There are more than a dozen age-restricted and assisted-living developments under construction in Wall; some have only a few units, others are larger, and two have more than 100 units, he said. These projects were approved over the last decade in a concerted effort to meet the township's state-mandated affordable housing requirements.


Blogger Metroplexual said...

I am reminded of the savings paradox. When everyone saves interest rates go down du to the glut of money. In the case of age restricted housing there will be a glut that will drive prices down all around.

6/17/2006 08:36:00 AM  
Blogger lisoosh said...

Yup, and towns where the car insurance rates are driven sky high by all the old people driving on the wrong side of the road.

6/17/2006 09:14:00 AM  
Blogger chicagofinance said...


Are you familiar with the Equine Paradox?

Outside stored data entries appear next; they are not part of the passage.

With r2SCAN+rVV10, we obtain for La3CuSiSe7 (#173) a bulk modulus B_0 of 59 GPa.
With r2SCAN+rVV10, we obtain for La2Se2S (Cmc21) a bulk modulus B_0 of 61 GPa.
Calculations on Rb2RaBr4 (#122) with r2SCAN+rVV10 yield a hole eff. mass (ab plane) of 4.1 mₑ and an effective hole mass along the crystallographic c axis of 5.6 mₑ.
With r2SCAN meta-GGA, we obtain for KSnVO5 (#15) an electron effective mass along [001] of 0.80 mₑ, a b-axis electron effective mass of 1.1 mₑ and an electron effective mass perpendicular to the bc plane of 2.0 mₑ.
Calculations on CH3NH3SnI3 (#6) with HSE06 hybrid DFT yield a calculated band gap of 0.79 eV.
With r2SCAN meta-GGA, we obtain for Rb2CuF4 (#64) a saturation magnetic polarisation J_s of 0.098 T.
With r2SCAN+rVV10 shifted to the HSE06 gap, we obtain for InAtBr2 (#12) a refractive index at 589 nm in a direction 36° from the a axis of 2.21, an index of refraction along b at a wavelength of 589 nm of 2.39 and a 589 nm refractive index for polarization 50° off the c-axis of 2.48.
Calculations on TlMn3O8 (#12) with r2SCAN+U yield a net spin moment with SOC of 6.00 μB per formula unit.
## a free-standing (111) film of 4 cation layers cut from non-polar orthorhombic (Pbcn) ZrO2, indexed on a 5.0 × 5.6 × 5.2 Å cell, bare
r²SCAN+rVV10 results
remark: not checked against measurements; the Pbcn crystal isn't quite a minimum; it may have no barrier to the lower form; only metastable
mean bond length of surface oxygen with 2 cation neighbours: 2.00 Å
average Bader charge of 2-fold coordinated surface O: -1.27 e
mean bond length of surface oxygen with 3 cation neighbours: 2.14 Å
average Bader charge of 3-fold coordinated surface O: -1.36 e

## a free-standing (001) film of 5 cation layers cut from monoclinic (P21/c) Hf0.5Zr0.5O2, Hf and Zr in alternate planes, bare
r²SCAN+rVV10 results
remark: not checked against measurements
average bond length of 2-fold coordinated O at the surface with the higher vacuum level: 2.03 Å
average Bader charge of O bonded to 2 cations at the surface with the higher vacuum level: -1.28 e
average bond length of 3-fold coordinated O at the surface with the higher vacuum level: 2.06 Å
average Bader charge of O bonded to 3 cations at the surface with the higher vacuum level: -1.28 e
average bond length of 4-fold coordinated O at the surface with the higher vacuum level: 2.24 Å
average Bader charge of O bonded to 4 cations at the surface with the higher vacuum level: -1.37 e

## freestanding HfO2 membrane with (001) faces and 6 cation layers, derived from the polar oIII polymorph (Pca2_1), polar axis c, at -3% biaxial strain, bare, faces named by its polarization as cut
r²SCAN+rVV10 results
remark: not checked against measurements; the film left that phase as it relaxed, and what it became depends on the search
average M–O_2c bond length on the negative polar face: 2.00 Å
average Bader charge of O bonded to 2 cations at the negative polar face: -1.26 e
average M–O_3c bond length on the negative polar face: 2.05 Å
average Bader charge of O bonded to 3 cations at the negative polar face: -1.29 e
average M–O_4c bond length on the negative polar face: 2.21 Å
average Bader charge of O bonded to 4 cations at the negative polar face: -1.34 e

## self-standing TiO2(001) film of 6 cationic layers derived from the bulk brookite structure, indexed on a 9.2 × 5.4 × 5.1 Å cell, in-plane lattice relaxed, with areas as cut, bare
r²SCAN+rVV10 results
remark: not checked against measurements
mean bond length of surface oxygen with 2 cation neighbours: 1.83 Å
average Bader charge of 2-fold coordinated surface O: -1.12 e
Calculations on rock-salt ZnO (Fm-3m) with HSE06@PBE yield a calculated band gap of 2.63 eV. When ZnO (P63mc) is measured, the band gap is 3.37 eV (300 K). Calculations on LiPdGa6 (P4/mmm) with PBE yield a density of states within about 0.2 eV of the Fermi level of 0.308 states/eV per atom. Calculations on rock-salt CdS (Fm-3m) with r2SCAN yield a calculated band gap of 0.73 eV. When CdS (wurtzite, P63mc) is measured, the band gap is 2.41 eV (300 K). Calculations on a 2D sheet of BiInBr$_{6}$ (ε$_{biax}$ = +2.4% in plane) with PBEsol yield a calculated band gap of 2.94 eV. Calculations on Ca$_{2}$VOF$_{6}$ (Cc) with PBE+U yield a largest spin moment on one atom of 1.040 μB. With r2SCAN, we obtain for Cd$_{5}$Hg$_{2}$SeTe$_{6}$ (Imm2) (under biaxial strain of +1% in the (001) plane) an energy relative to the unstrained cell of 0.834 meV/atom and a mean in-plane stress, positive in tension of 0.383 GPa. With PBEsol, we obtain for W$_{2}$CoPt (Pmm2) a formation energy of -0.10 eV per atom. Calculations on LiCu (R-3m) (keeping the LiZn lattice) with PBE yield a density of states within about 0.2 eV of the Fermi level of 0.359 states/eV per atom. With PBE+D3(BJ), we obtain for Sn$_{3}$SSe$_{5}$ (P3m1) a volume of 25.1 Å³ per atom. With PBEsol, we obtain for RhIrO$_{4}$ (Cmmm) (pressurized to 12 GPa) (remark: without LO-TO splitting) a highest zone-center phonon of 808 cm⁻¹. With PBEsol, we obtain for AlTaO$_{4}$ (Cmc2$_{1}$) a lattice constant a of 3.618 Å, a lattice constant b of 15.94 Å, a lattice constant c of 4.933 Å, a density of 6.351 g/cm³, a mean distance to the nearest neighbour of 1.838 Å and a shortest distance from Ta to its first shell of neighbours of 1.817 Å. In experiments on AlTaO4 (alumotantite, Pbcn), the density is 7.47 g/cm³. Calculations on ZrSi7C8 (P3m1) with HSE06@PBE yield a calculated smallest direct gap of 1.423 eV. Calculations on SnSi$_{7}$C$_{4}$Ge$_{4}$ (P3m1) (under biaxial strain of -0.8% in the (0001) plane) with PBEsol yield a volume of 15.8 Å³ per atom. With PBEsol, we obtain for Bi2Al4O9 (Pbam) (+6.75% shear strain between [001] and [010]) an energy relative to the unstrained cell of 13.79 meV/atom and a shear stress of 5.448 GPa. With PET-OMat-S (machine-learned potential), we obtain for Na$_{4}$FeO$_{3}$ (Cc) (uniaxial strain ε = +2% along [001]) a volume of 15.6 Å³ per atom. Measurements on unstrained Na4FeO3 (Cc) find a volume of 14.99 Å³/atom (diffraction). With PBEsol, we obtain for beta-V$_{2}$N (uniaxial strain ε = +1% along [11-20]) a mean transverse strain of -0.271 %. With PBEsol, we obtain for Na$_{2}$MgSe$_{2}$ (Ibam) (uniaxial strain ε = +2.4% along [001]) a lowest optical phonon at the zone centre (negative if imaginary) of -37.31 cm⁻¹, a mean electronic relative permittivity of 4.403 and a long-wavelength refractive index (mean over directions) of 2.098. Calculations on SbB$_{7}$P$_{8}$ (Pmm2) with PBE+D3(BJ) yield a formation energy of 0.31 eV per atom. Calculations on a 2D sheet of HfZrSiGeTe$_{8}$ with optB88-vdW yield an electron affinity of 3.46 eV. With PBE, we obtain for Cd$_{5}$ZnP$_{2}$BiAs (Amm2) a volume of 26.9 Å³ per atom. Calculations on TiNbRu$_{2}$ (P4/mmm) (under biaxial strain of +1% in the (001) plane) with PBEsol yield a volume of 14.9 Å³ per atom. Calculations on double perovskite Sr$_{2}$MgMoO$_{6}$ (I4/m) with r2SCAN+D3(BJ) yield a volume of 12.2 Å³ per atom. Experimentally, Sr2MgMoO6 (P-1) has a volume of 12.29 Å³/atom (diffraction). Calculations on AlBAs$_{2}$ (C2/m) with LDA yield a density of states within about 0.2 eV of the Fermi level of 0.256 states/eV per atom. Calculations on ZnTiO$_{2}$Cl$_{2}$ (Pmm2) with PBE+D3(BJ) (remark: doubtful) yield a hole mass (harmonic mean over directions) of 1.161 m_e.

There are more horses asses in the world than there are horses.

6/17/2006 11:12:00 AM  
Blogger Metroplexual said...


Good one.

6/17/2006 11:26:00 AM  
Anonymous Anonymous said...

I live in Massachusetts. Elderly housing has a lot of supporters here, because it (1) allows towns to meet their requirements to construct "affordable housing" under Chapter 40B (anti-snob-zoning, similar to Mount Laurel II) and (2) allows them to collect taxes on the improved property while not having to face families of child-bearing age putting more kids into the local schools.

6/17/2006 03:40:00 PM  
Blogger lisoosh said...

Was that swipe aimed at me?

All joking aside, large tracts of age restricted housing is bound to have all sorts of social ramifications down the line as will any form of social engineering (and this is an age related form of social engineering). This is very short term thinking and produces towns with an inbalanced population.
Just imaging 20 years down the line. Those young families currently exluded would be an older couple in their prime earning (and tax paying) years, perhaps with a 20 something at home working and saving. Those "active adults" would now be in their 70s and 80s, unable to downsize due to the glut of housing and unable to live comfortably in their current accomodations. Older people are more likely to vote. Savings on schools now may turn into vastly increased spending on seniors in the future.
It is always best to have an evenly balanced community.